Competent Jurors and Weak Learners
The Condorcet Jury Theorem is a political science theorem from 1785 that states that a majority vote is better than any single vote if each vote is independent and has a probability of success that’s greater than 0.5 (a requirement for “competent” jurors).
As an example, say there’s a jury of three with individual vote probability of success of 0.8. Then the probability of majority vote success is
1 - CDF[BinomialDistribution[3, .8], 1] = 0.896. Just stick that in WolframAlpha if you want to see for yourself.
Of course, there’s a proof for this as well, but what’s interesting is its connection to the AdaBoost Algorithm.
The AdaBoost Algorithm (Adaptive Boosting) is a type of boosting that uses many weak learners, like a decision tree with depth equal to one (sometimes called a decision stump), and combines them into a strong learner.
The algorithm is as follows:
- Take a uniform resample of your training data
- Fit the first weak learner on this resample and assign weights to each observation it tried to predict with a lower weight for observations it easily predicted and a higher weight for the observations it didn’t. A weight is also assigned to this weak learner for how well it performed
- Now resample your training data again but the resample will be influenced by the weights assigned to each observation from the previous step. Higher weighted observations means they’re more likely to be sampled.
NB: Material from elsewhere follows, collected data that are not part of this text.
Hf 0.843 8.534 29.136
Hf 5.608 1.913 29.348
O 0.928 1.891 29.481
O 7.306 3.495 29.547
Hf 5.761 8.368 29.536
O 5.421 10.525 29.824
O 3.734 1.545 30.031
O 11.073 6.956 30.267
O 9.289 1.909 30.421
Hf 2.355 2.986 30.351
O 2.92 5.128 30.543
O 7.379 8.228 30.509
Hf 10.907 0.509 30.731
Hf 3.617 10.422 30.695
O 9.531 4.709 30.836
O 4.397 8.51 31.041
O 0.901 9.374 31.044
O 5.849 2.544 31.371
Hf 7.927 3.252 31.55
O 1.942 0.882 31.736
O 1.043 3.711 31.784
Si 10.557 4.525 32.061
Si 7.694 8.401 32.084
O 7.065 4.942 32.234
O 3.496 3.393 32.252
Hf 11.142 7.882 32.29
O 9.868 0.073 32.392
O 2.374 7.228 32.406
O 9.149 7.828 32.358
O 7.443 9.94 32.483
Hf 2.5 5.197 32.603
O 7.784 1.681 32.748
Si 4.837 2.602 32.654
O 11.214 5.818 32.763
O 4.271 1.097 32.942
O 6.466 7.593 32.88
O 3.168 9.861 32.858
Si 8.407 0.236 33.055
O 9.686 3.572 33.097
O 4.689 5.956 33.094
Hf 4.04 7.988 33.072
Si 2.728 0.517 33.154
Si 6.339 5.946 33.235
O 5.497 3.278 33.988
O 11.162 8.715 34.097
O 1.932 0.888 34.452
O 2.421 5.253 34.581
O 8.328 0.061 34.685
O 7.116 5.878 34.671
Si 9.905 3.41 34.771
O 3.404 7.696 34.956
O 11.371 2.773 35.068
O 9.604 4.935 35.227
O 8.668 2.562 35.348
O 3.572 2.435 35.417
O 9.222 7.471 35.419
Si 5.158 2.719 35.503
Si 10.715 8.147 35.528
Si 8.466 6.043 35.572
Si 2.434 6.542 35.553
Si 7.821 1.219 35.687
O 6.204 1.469 35.651
Si 1.955 2.061 35.659
O 11.812 7.009 35.913
O 5.465 3.7 36.789
H 2.546 4.314 36.757
O 10.757 9.203 36.794
O 1.944 3.539 36.859
H 1.044 3.9 36.941
O 1.924 1.046 36.98
O 2.893 5.915 37.01
O 7.926 5.88 37.103
O 8.182 0.78 37.194
F 10.367 3.712 37.341
H 5.806 9.587 37.294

- Now fit a second weak learner to this data and do what you did in step 2 - assign weights to observations as well as a weight for how well the stump performed like in step 2.
- Repeat this process until you’ve reached the maximum number of weak learners you want to use.
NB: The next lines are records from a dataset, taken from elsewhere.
Relaxed structures: Pnma TiSi(210) on Fm-3m LaH2(111)

3 cells of TiSi(210) on 10 of LaH2(111), with [1-21] along [2-31]; the film is strained by −0.4% and −4.8% in the plane and +1.2% along its normal. The learned potential PET-MAD placed the film on the substrate, for up to three pairs of terminations. DFT then relaxed up to 6 Å on each side of the interface, with the rest of the substrate held and the rest of the film rigid, and the same atoms of each slab alone.

The interface (80 H, 40 La, 60 Si and 60 Ti atoms), relaxed in r2SCAN+rVV10:
240
Lattice="-1.9978 10.3811 0 -11.9871 -6.9207 0 0 0 38.4" pbc="T T F"
H -11.991 -4.614 7.235
H -7.995 -4.614 7.235
H -9.993 -1.154 7.235
H -5.997 -1.154 7.235
H -2.001 -1.154 7.235
H -11.991 2.307 7.235
H -7.995 2.306 7.235
H -3.999 2.307 7.235
H -5.997 5.767 7.235
H -2.001 5.767 7.235
La -9.991 -3.463 8.129
La -11.988 -0.002 8.129
La -7.993 -0.002 8.129
La -3.997 -0.002 8.129
La -9.99 3.458 8.129
La -5.995 3.458 8.129
La -1.999 3.458 8.129
La -7.993 6.918 8.129
La -3.997 6.918 8.129
La -1.999 10.379 8.129
H -9.999 -5.772 8.848
H -11.997 -2.311 8.848
H -8.001 -2.311 8.848
H -4.005 -2.311 8.848
H -9.999 1.149 8.848
H -6.003 1.149 8.848
H -2.007 1.149 8.848
H -8.001 4.609 8.848
H -4.005 4.609 8.848
H -2.007 8.07 8.848
H -9.99 -3.458 10.47
H -5.994 -3.458 10.47
H -11.988 0.002 10.47
H -7.992 0.002 10.47
H -3.996 0.002 10.47
H -0.001 0.002 10.47
H -9.99 3.462 10.47
H -5.994 3.462 10.47
H -1.998 3.462 10.47
H -3.996 6.923 10.47
La -11.985 -2.307 11.319
La -7.989 -2.307 11.319
La -9.987 1.153 11.319
La -5.991 1.153 11.319
La -1.996 1.153 11.319
La -11.985 4.613 11.319
La -7.989 4.613 11.319
La -3.994 4.613 11.319
La -5.991 8.074 11.319
La -1.996 8.074 11.319
H -11.987 -4.614 12.137
H -7.991 -4.614 12.137
H -9.989 -1.154 12.137
H -5.993 -1.153 12.137
H -1.998 -1.153 12.137
H -11.987 2.307 12.137
H -7.991 2.307 12.137
H -3.996 2.307 12.137
H -5.993 5.767 12.137
H -1.998 5.767 12.137
H -9.989 -5.767 13.768
H -11.987 -2.307 13.768
H -7.991 -2.307 13.768
H -3.996 -2.307 13.768
H -9.989 1.153 13.768
H -5.994 1.154 13.768
H -1.998 1.154 13.768
H -7.991 4.614 13.768
H -3.996 4.614 13.768
H -1.998 8.074 13.768
La -9.998 -1.199 14.53
La -7.987 2.288 14.51
La -5.991 5.768 14.527
La -2.003 5.775 14.54
La -11.982 -4.608 14.592
La -8.008 -4.607 14.608
La -6.015 -1.159 14.588
La -4.005 2.24 14.559
La -12.009 2.344 14.559
La -3.958 9.236 14.591
H -11.985 0.01 15.199
H -8.013 -0.026 15.311
H -2.004 3.445 15.295
H -5.996 3.46 15.261
H -4 -0.048 15.436
H -4.013 6.924 15.381
H -11.984 -6.896 15.467
H -9.985 -3.477 15.462
H -9.981 3.477 15.458
H -7.981 6.898 15.462
H -7.845 2.22 16.82
H -9.994 1.204 16.947
H -3.947 4.604 16.944
H -10.007 -1.187 16.99
H -6.096 -1.19 17.049
H -2.013 -1.124 17.034
H -3.964 2.145 17.015
H -12.052 2.472 16.97
H -5.944 5.71 16.99
H -1.936 5.775 16.975
H -8.1 -4.653 17.122
H -11.96 -4.64 17.111
H -7.973 4.567 17.197
H -5.97 8.004 17.255
La -12.035 0.123 17.592
La -8.069 0.026 17.743
La -5.948 3.423 17.677
La -2.013 3.472 17.725
La -3.917 6.905 17.843
La -10.035 -3.325 17.94
La -4.059 -0.114 17.941
La -0.118 -0.045 18.012
La -9.854 3.341 17.981
La -7.861 6.785 17.96
H -7.847 -2.371 18.684
H -12.024 -1.988 18.671
H -2.204 1.215 18.698
H -7.687 2.232 18.82
H -11.957 3.787 18.843
H -1.937 7.984 18.793
Si -4.182 9.02 20.222
Si -6.713 -0.185 20.322
Si -11.378 0.962 20.308
Si -6.45 4.71 20.293
Si -8.983 -4.608 20.384
Ti -7.468 -2.542 20.617
Ti -12.045 -1.492 20.565
Ti -2.521 1.173 20.632
Ti -7.236 2.313 20.622
Si -1.692 3.46 20.556
Ti -11.9 3.482 20.666
Ti -4.817 6.618 20.755
Si -2.642 5.51 20.921
Ti -1.861 7.868 20.912
Si -4.947 1.158 21.005
Si -9.965 -2.623 21.133
Si -0.342 -0.071 21.116
Si -9.63 2.285 21.089
Ti -4.301 3.578 21.142
Ti -11.574 -4.583 21.222
Ti -4.545 -1.334 21.227
Ti -9.182 -0.205 21.183
Si -7.363 6.675 21.162
Ti -8.943 4.694 21.254
Si -13.047 -0.861 22.809
Si -6.01 2.343 22.841
Si -8.376 -2.032 22.888
Ti -6.702 -0.084 22.945
Ti -11.36 1.058 22.927
Si -1.363 1.182 22.881
Si -10.68 3.482 22.887
Si -5.742 7.205 22.924
Ti -4.066 9.134 22.928
Ti -9.137 -4.431 23
Ti -1.814 3.668 23.049
Ti -6.496 4.798 22.966
Ti -10.931 -2.005 23.542
Ti -3.8 1.164 23.505
Ti -8.448 2.313 23.513
Ti -13.121 3.472 23.509
Ti -3.598 6.074 23.497
Ti -6.273 -3.162 23.573
Si -1.949 8.024 23.627
Si -11.547 -4.449 23.72
Si -4.623 -1.195 23.726
Si -9.275 -0.055 23.704
Si -4.225 3.633 23.678
Si -8.884 4.771 23.736
Si -7.995 -4.339 25.329
Si -12.649 -3.185 25.334
Si -2.947 -0.649 25.304
Si -7.613 0.504 25.305
Si -12.289 1.653 25.289
Si -5.329 4.89 25.302
Ti -1.303 1.287 25.444
Ti -5.965 2.441 25.444
Ti -10.626 3.594 25.444
Ti -8.413 -1.887 25.462
Ti -13.075 -0.733 25.462
Ti -5.749 7.341 25.462
Ti -10.397 -4.353 25.982
Ti -5.512 -0.607 25.998
Ti -10.174 0.546 25.998
Ti -3.072 3.721 25.982
Ti -7.733 4.875 25.982
Ti -2.848 8.62 25.998
Si -6.166 -3.052 26.126
Si -10.828 -1.898 26.126
Si -3.852 1.333 26.13
Si -8.514 2.486 26.13
Si -13.175 3.64 26.13
Si -3.502 6.176 26.126
Si -7.281 -1.814 27.739
Si -11.943 -0.66 27.739
Si -2.198 1.856 27.735
Si -6.86 3.009 27.735
Si -11.521 4.163 27.735
Si -4.617 7.414 27.739
Ti -7.883 -4.257 27.894
Ti -12.544 -3.104 27.894
Ti -3.036 -0.505 27.918
Ti -7.697 0.648 27.918
Ti -12.359 1.801 27.918
Ti -5.219 4.971 27.894
Ti -12.096 -6.179 28.481
Si -10.418 -4.24 28.542
Ti -9.683 -1.841 28.457
Si -5.478 -0.529 28.546
Si -10.139 0.625 28.546
Ti -4.77 1.895 28.481
Ti -9.432 3.049 28.481
Si -3.093 3.834 28.542
Si -7.754 4.988 28.542
Ti -2.357 6.233 28.457
Ti -7.019 7.387 28.457
Si -2.814 8.699 28.546
Ti -7.179 -1.783 30.243
Ti -11.841 -0.63 30.243
Ti -4.516 7.445 30.243
Ti -2.294 1.959 30.253
Ti -6.956 3.112 30.253
Ti -11.618 4.266 30.253
Si -8.877 -3.691 30.358
Si -1.812 -0.494 30.392
Si -6.473 0.659 30.392
Si -11.135 1.813 30.392
Si -1.552 4.383 30.358
Si -6.214 5.537 30.358
Ti -4.258 -0.539 30.725
Ti -8.92 0.614 30.725
Ti -13.582 1.768 30.725
Ti -11.409 -3.695 30.752
Ti -4.083 4.379 30.752
Ti -8.745 5.533 30.752
Si -12.016 -6.091 31.184
Si -5.07 -2.862 31.193
Si -9.732 -1.708 31.193
Si -4.69 1.983 31.184
Si -9.352 3.137 31.184
Si -2.406 6.366 31.193

The strained slab of Pnma TiSi(210) alone (60 Si and 60 Ti atoms), relaxed in r2SCAN+rVV10:
120
Lattice="-1.9978 10.3811 0 -11.9871 -6.9207 0 0 0 24" pbc="T T F"
Si -9.074 -4.61 6.54
Si -6.834 -0.218 6.54
Si -11.495 0.935 6.54
Si -1.748 3.464 6.539
Si -6.41 4.618 6.54
Si -4.17 9.01 6.54
Ti -7.419 -2.617 6.944
Ti -12.08 -1.463 6.944
Ti -4.755 6.611 6.944
Ti -2.594 1.148 6.965
Ti -7.255 2.302 6.966
Ti -11.917 3.455 6.965
Si -9.961 -2.619 7.328
Si -0.369 -0.053 7.281
Si -5.03 1.101 7.281
Si -9.692 2.254 7.281
Si -2.636 5.455 7.328
Si -7.297 6.608 7.328
Ti -11.644 -4.542 7.475
Ti -4.556 -1.356 7.459
Ti -9.217 -0.202 7.459
Ti -4.319 3.533 7.475
Ti -8.98 4.686 7.475
Ti -1.892 7.872 7.459
Si -1.361 1.143 9.143
Si -6.022 2.296 9.143
Si -10.684 3.45 9.143
Si -8.413 -2.064 9.156
Si -13.075 -0.91 9.156
Ti -6.732 -0.131 9.234
Ti -11.393 1.023 9.234
Si -5.749 7.164 9.156
Ti -4.068 9.097 9.234
Ti -9.161 -4.466 9.263
Ti -1.835 3.608 9.263
Ti -6.497 4.762 9.263
Ti -6.286 -3.2 9.811
Ti -10.948 -2.046 9.811
Ti -3.805 1.126 9.78
Ti -8.466 2.279 9.78
Ti -13.128 3.433 9.78
Ti -3.623 6.028 9.811
Si -11.557 -4.49 9.984
Si -4.64 -1.242 9.984
Si -9.301 -0.088 9.984
Si -4.231 3.585 9.984
Si -8.893 4.738 9.984
Si -1.976 7.986 9.984
Si -8.014 -4.388 11.589
Si -12.676 -3.235 11.589
Si -2.973 -0.699 11.581
Si -7.635 0.454 11.581
Si -12.296 1.608 11.581
Si -5.35 4.84 11.589
Ti -8.435 -1.939 11.739
Ti -13.097 -0.785 11.739
Ti -1.325 1.236 11.721
Ti -5.987 2.389 11.721
Ti -10.648 3.542 11.721
Ti -5.771 7.289 11.739
Ti -10.419 -4.405 12.258
Ti -5.534 -0.659 12.274
Ti -10.196 0.494 12.274
Ti -3.094 3.669 12.258
Ti -7.755 4.823 12.258
Ti -2.87 8.569 12.274
Si -6.189 -3.104 12.402
Si -10.85 -1.95 12.402
Si -3.874 1.281 12.407
Si -8.536 2.434 12.407
Si -13.198 3.588 12.407
Si -3.525 6.124 12.402
Si -7.303 -1.865 14.016
Si -11.965 -0.712 14.016
Si -2.22 1.804 14.011
Si -6.882 2.958 14.011
Si -11.543 4.111 14.011
Si -4.639 7.362 14.016
Ti -7.905 -4.309 14.171
Ti -12.567 -3.155 14.171
Ti -3.058 -0.557 14.195
Ti -7.72 0.596 14.195
Ti -12.381 1.75 14.195
Ti -5.241 4.919 14.171
Ti -9.705 -1.893 14.734
Ti -2.38 6.181 14.734
Ti -7.041 7.335 14.734
Ti -12.118 -6.231 14.758
Si -10.44 -4.292 14.819
Si -5.5 -0.581 14.823
Si -10.161 0.573 14.823
Ti -4.793 1.843 14.758
Ti -9.454 2.997 14.758
Si -3.115 3.782 14.819
Si -7.777 4.936 14.819
Si -2.836 8.647 14.823
Ti -7.202 -1.835 16.52
Ti -11.863 -0.681 16.52
Ti -2.317 1.907 16.53
Ti -6.978 3.06 16.53
Ti -11.64 4.214 16.53
Ti -4.538 7.393 16.52
Si -8.9 -3.743 16.635
Si -1.574 4.331 16.635
Si -6.236 5.485 16.635
Si -1.834 -0.546 16.669
Si -6.495 0.607 16.669
Si -11.157 1.761 16.669
Ti -11.431 -3.747 17.028
Ti -4.281 -0.591 17.001
Ti -8.942 0.562 17.001
Ti -13.604 1.716 17.001
Ti -4.105 4.327 17.028
Ti -8.767 5.481 17.028
Si -12.038 -6.143 17.461
Si -5.092 -2.914 17.47
Si -9.754 -1.76 17.47
Si -4.713 1.931 17.461
Si -9.374 3.085 17.461
Si -2.429 6.314 17.47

- The final model will be a weighted sum over all the weak learners (remember that we assigned weights to each weak learner based on their performance).
Can you spot the similarities between the Condorcet Jury Theorem and the AdaBoost Algorithm yourself? In AdaBoost, these weak learners that are slightly better than random guessing are the jury members who are “competent”, meaning the probability they vote correctly is greater than 0.5. And since the errors of each weak learner are independent from each other, this corresponds to jury member votes being independent of each other. More generally, the relationship holds for any ensembled algorithm of weak learners.
I don’t know about you, but I thought this relationship between a three hundred year old political science theorem and a modern machine learning method was fascinating.